Cartulary \Car"tu*la*ry\, n.; pl. Cartularies. [LL. cartularium, chartularium, fr. L. charta paper: cf. F. cartulaire. See 1st Card.]

  1. A register, or record, as of a monastery or church.

  2. An ecclesiastical officer who had charge of records or other public papers.

Wiktionary
cartulary

n. 1 (context ecclesiastical English) A register, or record, as of a monastery or church. 2 (context ecclesiastical English) An ecclesiastical officer who had charge of records or other public papers.

Wikipedia
Cartulary

A cartulary or chartulary (, Latin: cartularium or chartularium), also called pancarta or codex diplomaticus, is a medieval manuscript volume or roll ( rotulus) containing transcriptions of original documents relating to the foundation, privileges, and legal rights of ecclesiastical establishments, municipal corporations, industrial associations, institutions of learning, or families. The term is sometimes also applied to collections of original documents bound in one volume or attached to one another so as to form a roll, as well as to custodians of such collections.

The allusion of Gregory of Tours to chartarum tomi in the 6th century is commonly taken to refer to cartularies. The oldest surviving cartularies, however, originated in the 10th century. Those from the 10th to the 13th centuries are very numerous.

Cartularies frequently contain historical texts, known as cartulary chronicles, which may focus on the history of the monastery whose legal documents it accompanies, or may be a more general history of the world. This link between legal and historical writings has to be understood in the context of the importance of past events for establishing legal precedence.

Generally speaking, a cartulary attested by the signatures or marks of a number of prominent individuals ranks as a public document possessing greater value than a private letter or the narrative of an annalist.

Sometimes the copyist of the cartulary reproduced the original documents with literal exactness. On the other hand, some copyists took liberties with the text, including modifying the phraseology, modernizing proper names of persons and places, and even changing the substance, so as to extend the scope of the privileges or immunities granted in the document. The value of a cartulary as a historical document depends not only on how faithfully it reproduces the substance of the original, but also, if edited, on the clues it contains to the motivation for those changes. These questions are generally the subject of scrutiny under well-known canons of historical criticism.

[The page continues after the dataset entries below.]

| Crystal | Space group | System | Method | Result | experimental value |
|---|---|---|---|---|---|
| GaAlBP3 | No. 20 | - | DFT-PBE | density 3.206 g/cm³; mean distance to the nearest neighbour 2.134 Å; lattice constant a 5.236 Å; lattice constant b 15.41 Å; lattice constant c 5.146 Å; mean distance from the P site to its first shell of neighbours 2.023 Å | - |
| GaAlP2 | No. 216 | - | DFT-PBE | density 3.157 g/cm³; mean distance to the nearest neighbour 2.382 Å; lattice constant a 11.01 Å | - |
| InNbO4 | No. 115 | - | DFT-PBEsol | density 6.744 g/cm³; mean distance to the nearest neighbour 2.018 Å; lattice constant a 3.504 Å; lattice constant c 5.450 Å; mean distance from the In site to its 4 nearest neighbours 2.085 Å | - |
| Au3Bi3In2Sn | P3m1 | - | DFT-PBE | density 10.54 g/cm³; mean distance to the nearest neighbour 2.931 Å; lattice constant a 4.818 Å; lattice constant c 12.27 Å; mean distance from the Bi site to its 10 nearest neighbours 3.320 Å | - |
| In2PAs | No. 40 | - | DFT-PBEsol | density 5.203 g/cm³; mean distance to the nearest neighbour 2.567 Å; lattice constant a 8.468 Å; lattice constant b 8.466 Å; lattice constant c 11.95 Å | - |
| InSn | No. 194 | - | DFT-PBEsol | density 6.862 g/cm³; mean distance to the nearest neighbour 3.053 Å; lattice constant a 4.464 Å; lattice constant c 6.551 Å; shortest distance from Sn to another atom 3.053 Å | - |
| ScWPt2 | No. 38 | - | DFT-PBEsol | density 15.86 g/cm³; mean distance to the nearest neighbour 2.673 Å; lattice constant a 4.479 Å; lattice constant b 2.837 Å; lattice constant c 10.20 Å; mean distance from the W site to its 9 nearest neighbours 2.770 Å | - |
| TaHfMoC3 | No. 156 | - | DFT-PBE | density 12.01 g/cm³; mean distance to the nearest neighbour 2.232 Å; lattice constant a 3.183 Å; lattice constant c 7.743 Å; mean distance from the Hf site to its 6 nearest neighbours 2.288 Å | - |
| Ga4SbAs3 | No. 215 | [110] axis strained uniaxially by -1.5% | DFT-PBEsol | density 5.424 g/cm³; mean distance to the nearest neighbour 2.478 Å; shortest distance from Ga to its first shell of neighbours 2.463 Å; longest distance from Ga to its first shell of neighbours 2.585 Å; mean transverse strain 0.379 % | - |
| Ta2O5 | No. 55 | - | DFT-PBE | density 5.844 g/cm³; mean distance to the nearest neighbour 1.874 Å; lattice constant a 5.769 Å; lattice constant b 12.05 Å; lattice constant c 3.613 Å; shortest distance from Ta to another atom 1.828 Å | Ta2O5 (phase not stated): density 7.93 g/cm³ (298 K) |
| RuPdSi2 | No. 4 | - | DFT-PBEsol | density 8.347 g/cm³; mean distance to the nearest neighbour 2.451 Å; lattice constant a 4.716 Å; lattice constant b 4.709 Å; lattice constant c 4.726 Å; β of the conventional cell 91.73 ° | - |
| rhombohedral SnTe | - | - | DFT-PBEsol | density 6.621 g/cm³; lattice constant a 4.438 Å; lattice constant c 10.87 Å; mean distance from the Sn site to its 6 nearest neighbours 3.138 Å | SnTe (Fm-3m): density 6.478 g/cm³ |
| Pb2HgH6 | No. 139 | - | DFT (r2SCAN) | density 9.127 g/cm³; mean distance to the nearest neighbour 2.106 Å; lattice constant a 4.292 Å; lattice constant c 12.27 Å; mean distance from the Pb site to its 4 nearest neighbours 2.335 Å | - |
| Ga3NP2 | P3m1 | - | DFT-PBEsol | density 4.616 g/cm³; mean distance to the nearest neighbour 2.153 Å; lattice constant a 3.639 Å; lattice constant c 8.943 Å; mean distance from the Ga site to its first shell of neighbours 2.218 Å | - |
| SiTa | I-4m2 | - | DFT-PBE | density 10.25 g/cm³; mean distance to the nearest neighbour 2.540 Å; lattice constant a 4.877 Å; lattice constant c 2.847 Å; mean distance from the Ta site to its 6 nearest neighbours 2.642 Å | - |
| Cs3RbCl4 | I4/mmm | - | DFT-PBE | density 3.610 g/cm³; mean distance to the nearest neighbour 3.590 Å | - |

No complete inventory of the cartularies of the various institutions of the Middle Ages exists, but many cartularies of medieval monasteries and churches have been published, more or less completely. The Catalogue général des cartulaires des archives départementales (Paris, 1847) and the Inventaire des cartulaires etc. (Paris, 1878–9) were the chief sources of information regarding the cartularies of medieval France. For the principal English (printed) cartularies, see Gross, Sources and Literature of English History, etc. (London, 1900), 204–7 and 402–67. The important cartulary of the University of Paris was edited by Father Denifle, O.P., and M. Chatelain, Chartularium Universitatis Parisiensis (Paris, 1889, sqq). There may be more recent developments in cataloguing.

Usage examples of "cartulary".

Hugh used him to make copies of any royal cartularies and capitularies which might be of interest to the skopos and to run errands.

Sister Rosvita, ought we to be writing this cartulary to establish the county of Ivria?

Let any who question us be told that we're rescuing books and cartularies from the king's schola.

Now they counted among their companions the bard, seven fraters, a high and mighty presbyter returning to the skopos with an important cartulary and his train of clerics and servants, and a motley assortment of merchants, wagons, and slavesand the two prisoners she and Wolfhere and ten of King Henry's Lions escorted to the palace of the skopos in Darre.

Clerics wrote the letters and capitularies and cartularies which were handed over, sealed, to the king's messengers.

Brother Fortunatus sat at her feet, hands still gripping the loose pages of her History, which he had grabbed instead of the cartulary he had been working on.